** Action item **
Find where "hexagonal GdH₃O₃ was" appears in the records below, then return that line and every later line exactly, stopping only at the last line.

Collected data
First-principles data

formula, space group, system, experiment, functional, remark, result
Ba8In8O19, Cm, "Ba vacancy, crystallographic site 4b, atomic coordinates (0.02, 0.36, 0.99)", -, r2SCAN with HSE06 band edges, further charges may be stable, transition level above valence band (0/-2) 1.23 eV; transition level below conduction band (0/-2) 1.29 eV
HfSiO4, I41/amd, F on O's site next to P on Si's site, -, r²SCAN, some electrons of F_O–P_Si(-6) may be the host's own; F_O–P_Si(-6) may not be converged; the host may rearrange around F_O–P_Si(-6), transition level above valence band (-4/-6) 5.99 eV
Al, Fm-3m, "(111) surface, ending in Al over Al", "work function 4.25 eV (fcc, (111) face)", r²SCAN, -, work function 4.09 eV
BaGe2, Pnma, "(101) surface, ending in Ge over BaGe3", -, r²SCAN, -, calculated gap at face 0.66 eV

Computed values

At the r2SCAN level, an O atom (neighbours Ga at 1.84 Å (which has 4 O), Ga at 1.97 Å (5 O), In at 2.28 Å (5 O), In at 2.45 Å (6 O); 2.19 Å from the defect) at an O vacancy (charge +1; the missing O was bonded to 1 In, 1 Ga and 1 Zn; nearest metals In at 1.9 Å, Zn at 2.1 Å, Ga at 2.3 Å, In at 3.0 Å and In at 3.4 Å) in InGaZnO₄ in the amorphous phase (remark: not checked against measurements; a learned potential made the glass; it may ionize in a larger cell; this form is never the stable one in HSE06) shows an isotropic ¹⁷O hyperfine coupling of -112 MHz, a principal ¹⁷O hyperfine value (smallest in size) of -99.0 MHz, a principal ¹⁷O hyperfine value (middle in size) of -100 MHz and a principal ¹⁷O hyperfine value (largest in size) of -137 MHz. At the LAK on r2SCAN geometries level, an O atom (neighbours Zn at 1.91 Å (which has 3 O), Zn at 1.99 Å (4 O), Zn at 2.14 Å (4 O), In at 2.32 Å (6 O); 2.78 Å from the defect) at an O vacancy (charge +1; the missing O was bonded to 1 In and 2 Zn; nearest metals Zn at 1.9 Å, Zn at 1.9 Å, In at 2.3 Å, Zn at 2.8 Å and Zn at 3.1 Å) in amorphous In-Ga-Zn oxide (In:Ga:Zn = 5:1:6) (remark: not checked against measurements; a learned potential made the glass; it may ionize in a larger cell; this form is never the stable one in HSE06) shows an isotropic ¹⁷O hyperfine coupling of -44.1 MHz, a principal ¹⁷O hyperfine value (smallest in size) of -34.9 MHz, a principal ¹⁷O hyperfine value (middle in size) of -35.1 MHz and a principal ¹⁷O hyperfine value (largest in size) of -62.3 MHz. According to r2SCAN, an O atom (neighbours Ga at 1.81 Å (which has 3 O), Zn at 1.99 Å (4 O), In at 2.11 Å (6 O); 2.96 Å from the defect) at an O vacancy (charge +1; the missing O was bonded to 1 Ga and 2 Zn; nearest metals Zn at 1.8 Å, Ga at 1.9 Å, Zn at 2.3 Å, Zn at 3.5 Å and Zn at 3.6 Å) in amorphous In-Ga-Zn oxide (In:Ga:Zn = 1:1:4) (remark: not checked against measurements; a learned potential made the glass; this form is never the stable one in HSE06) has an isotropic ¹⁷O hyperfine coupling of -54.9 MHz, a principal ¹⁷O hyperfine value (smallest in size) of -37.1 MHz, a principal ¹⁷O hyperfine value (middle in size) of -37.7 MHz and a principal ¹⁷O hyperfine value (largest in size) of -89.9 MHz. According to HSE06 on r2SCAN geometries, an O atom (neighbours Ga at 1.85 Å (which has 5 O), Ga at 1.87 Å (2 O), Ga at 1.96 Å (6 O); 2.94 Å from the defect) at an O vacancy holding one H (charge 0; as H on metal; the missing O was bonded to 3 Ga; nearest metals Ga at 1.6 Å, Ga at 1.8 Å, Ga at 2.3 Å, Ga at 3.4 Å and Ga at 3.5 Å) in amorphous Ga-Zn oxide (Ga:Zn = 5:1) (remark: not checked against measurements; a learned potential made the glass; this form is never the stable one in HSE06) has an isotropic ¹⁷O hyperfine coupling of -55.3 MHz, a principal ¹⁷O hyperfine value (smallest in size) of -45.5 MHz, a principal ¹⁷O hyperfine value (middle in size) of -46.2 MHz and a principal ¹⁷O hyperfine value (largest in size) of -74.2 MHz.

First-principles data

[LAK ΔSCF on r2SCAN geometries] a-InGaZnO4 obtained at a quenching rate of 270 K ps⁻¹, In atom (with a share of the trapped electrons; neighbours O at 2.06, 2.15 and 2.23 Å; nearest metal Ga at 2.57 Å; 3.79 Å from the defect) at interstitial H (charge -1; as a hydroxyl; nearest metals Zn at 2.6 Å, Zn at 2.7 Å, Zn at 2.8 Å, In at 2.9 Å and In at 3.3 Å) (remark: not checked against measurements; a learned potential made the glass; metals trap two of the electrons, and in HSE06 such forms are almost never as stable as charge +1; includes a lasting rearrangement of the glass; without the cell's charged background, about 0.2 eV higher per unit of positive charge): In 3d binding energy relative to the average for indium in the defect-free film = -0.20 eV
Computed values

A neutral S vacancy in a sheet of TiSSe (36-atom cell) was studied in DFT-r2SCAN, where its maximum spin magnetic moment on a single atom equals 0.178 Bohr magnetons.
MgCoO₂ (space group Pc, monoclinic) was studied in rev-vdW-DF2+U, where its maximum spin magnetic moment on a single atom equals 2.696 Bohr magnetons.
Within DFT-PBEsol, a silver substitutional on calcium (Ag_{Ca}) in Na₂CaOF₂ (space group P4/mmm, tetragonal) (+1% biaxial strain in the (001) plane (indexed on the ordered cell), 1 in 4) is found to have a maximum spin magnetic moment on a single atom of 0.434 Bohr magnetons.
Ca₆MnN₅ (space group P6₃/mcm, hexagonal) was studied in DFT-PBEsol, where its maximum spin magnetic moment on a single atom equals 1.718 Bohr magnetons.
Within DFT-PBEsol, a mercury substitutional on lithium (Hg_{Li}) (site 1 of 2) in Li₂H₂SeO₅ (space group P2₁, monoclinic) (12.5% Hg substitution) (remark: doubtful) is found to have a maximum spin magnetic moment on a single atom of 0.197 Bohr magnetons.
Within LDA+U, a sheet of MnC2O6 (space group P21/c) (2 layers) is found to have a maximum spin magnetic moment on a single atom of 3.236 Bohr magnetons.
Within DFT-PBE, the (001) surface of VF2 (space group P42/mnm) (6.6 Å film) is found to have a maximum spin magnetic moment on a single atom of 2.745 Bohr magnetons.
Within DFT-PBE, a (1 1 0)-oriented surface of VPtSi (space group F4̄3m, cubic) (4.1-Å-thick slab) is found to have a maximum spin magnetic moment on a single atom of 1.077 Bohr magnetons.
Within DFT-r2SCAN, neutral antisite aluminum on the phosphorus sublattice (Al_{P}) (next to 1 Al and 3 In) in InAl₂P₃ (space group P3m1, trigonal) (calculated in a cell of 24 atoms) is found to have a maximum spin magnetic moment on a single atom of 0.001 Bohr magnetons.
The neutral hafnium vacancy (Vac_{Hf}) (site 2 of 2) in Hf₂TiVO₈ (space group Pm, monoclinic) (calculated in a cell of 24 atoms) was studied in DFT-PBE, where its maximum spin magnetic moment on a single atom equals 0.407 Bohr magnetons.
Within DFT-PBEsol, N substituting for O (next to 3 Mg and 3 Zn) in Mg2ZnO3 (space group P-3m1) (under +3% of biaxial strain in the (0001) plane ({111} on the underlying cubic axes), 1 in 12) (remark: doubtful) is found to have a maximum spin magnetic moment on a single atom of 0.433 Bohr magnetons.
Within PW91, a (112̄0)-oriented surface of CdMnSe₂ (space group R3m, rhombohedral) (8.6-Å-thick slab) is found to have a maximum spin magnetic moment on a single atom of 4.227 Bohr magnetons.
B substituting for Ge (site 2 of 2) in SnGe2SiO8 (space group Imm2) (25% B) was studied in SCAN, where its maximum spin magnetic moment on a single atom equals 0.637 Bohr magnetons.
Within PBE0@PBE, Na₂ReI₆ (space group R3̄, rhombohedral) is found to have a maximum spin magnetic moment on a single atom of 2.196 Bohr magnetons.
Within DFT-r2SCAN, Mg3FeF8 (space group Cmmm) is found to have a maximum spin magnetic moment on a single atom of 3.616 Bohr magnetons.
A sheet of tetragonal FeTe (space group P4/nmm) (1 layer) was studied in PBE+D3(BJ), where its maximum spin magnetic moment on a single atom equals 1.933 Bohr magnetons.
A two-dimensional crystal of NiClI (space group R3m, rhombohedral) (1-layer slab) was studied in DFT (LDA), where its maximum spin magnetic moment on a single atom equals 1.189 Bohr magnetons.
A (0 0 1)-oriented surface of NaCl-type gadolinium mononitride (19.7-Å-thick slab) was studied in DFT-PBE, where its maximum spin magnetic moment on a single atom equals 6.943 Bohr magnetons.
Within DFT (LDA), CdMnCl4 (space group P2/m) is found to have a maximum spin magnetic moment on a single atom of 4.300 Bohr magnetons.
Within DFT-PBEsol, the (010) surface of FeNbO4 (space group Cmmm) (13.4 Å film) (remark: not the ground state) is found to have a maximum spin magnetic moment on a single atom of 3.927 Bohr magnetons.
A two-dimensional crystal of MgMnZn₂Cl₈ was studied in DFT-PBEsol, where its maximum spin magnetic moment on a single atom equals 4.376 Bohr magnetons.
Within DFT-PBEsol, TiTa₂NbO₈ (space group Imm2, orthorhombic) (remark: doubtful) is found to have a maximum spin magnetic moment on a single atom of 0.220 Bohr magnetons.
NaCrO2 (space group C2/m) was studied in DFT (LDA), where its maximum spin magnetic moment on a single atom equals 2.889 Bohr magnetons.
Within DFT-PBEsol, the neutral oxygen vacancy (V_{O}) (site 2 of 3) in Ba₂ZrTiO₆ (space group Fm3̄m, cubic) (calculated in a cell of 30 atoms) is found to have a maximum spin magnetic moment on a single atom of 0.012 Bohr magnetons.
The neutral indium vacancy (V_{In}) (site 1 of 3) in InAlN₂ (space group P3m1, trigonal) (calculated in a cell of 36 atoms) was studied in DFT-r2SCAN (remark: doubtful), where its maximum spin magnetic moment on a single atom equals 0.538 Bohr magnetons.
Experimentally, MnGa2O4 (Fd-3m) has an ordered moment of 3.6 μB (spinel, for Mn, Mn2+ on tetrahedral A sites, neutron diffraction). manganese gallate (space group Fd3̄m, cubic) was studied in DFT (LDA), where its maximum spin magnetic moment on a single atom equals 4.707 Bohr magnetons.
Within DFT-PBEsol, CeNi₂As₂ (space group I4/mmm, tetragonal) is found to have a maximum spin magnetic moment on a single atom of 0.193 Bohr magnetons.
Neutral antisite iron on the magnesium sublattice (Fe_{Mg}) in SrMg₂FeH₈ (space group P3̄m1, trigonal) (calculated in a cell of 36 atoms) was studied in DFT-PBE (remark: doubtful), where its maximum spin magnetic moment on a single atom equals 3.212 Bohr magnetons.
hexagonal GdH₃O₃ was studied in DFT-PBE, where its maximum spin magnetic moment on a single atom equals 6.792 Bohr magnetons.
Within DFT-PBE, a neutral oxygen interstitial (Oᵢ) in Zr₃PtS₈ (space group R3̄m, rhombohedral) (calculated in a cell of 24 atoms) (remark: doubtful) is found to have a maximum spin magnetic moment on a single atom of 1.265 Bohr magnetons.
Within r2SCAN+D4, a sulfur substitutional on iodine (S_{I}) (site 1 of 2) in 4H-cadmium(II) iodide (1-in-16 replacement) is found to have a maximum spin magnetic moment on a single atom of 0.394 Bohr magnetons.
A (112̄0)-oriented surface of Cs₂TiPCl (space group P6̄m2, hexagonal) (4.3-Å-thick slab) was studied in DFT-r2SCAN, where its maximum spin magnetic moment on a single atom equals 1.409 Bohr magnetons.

** Reply **
hexagonal GdH₃O₃ was studied in DFT-PBE, where its maximum spin magnetic moment on a single atom equals 6.792 Bohr magnetons.
Within DFT-PBE, a neutral oxygen interstitial (Oᵢ) in Zr₃PtS₈ (space group R3̄m, rhombohedral) (calculated in a cell of 24 atoms) (remark: doubtful) is found to have a maximum spin magnetic moment on a single atom of 1.265 Bohr magnetons.
Within r2SCAN+D4, a sulfur substitutional on iodine (S_{I}) (site 1 of 2) in 4H-cadmium(II) iodide (1-in-16 replacement) is found to have a maximum spin magnetic moment on a single atom of 0.394 Bohr magnetons.
A (112̄0)-oriented surface of Cs₂TiPCl (space group P6̄m2, hexagonal) (4.3-Å-thick slab) was studied in DFT-r2SCAN, where its maximum spin magnetic moment on a single atom equals 1.409 Bohr magnetons.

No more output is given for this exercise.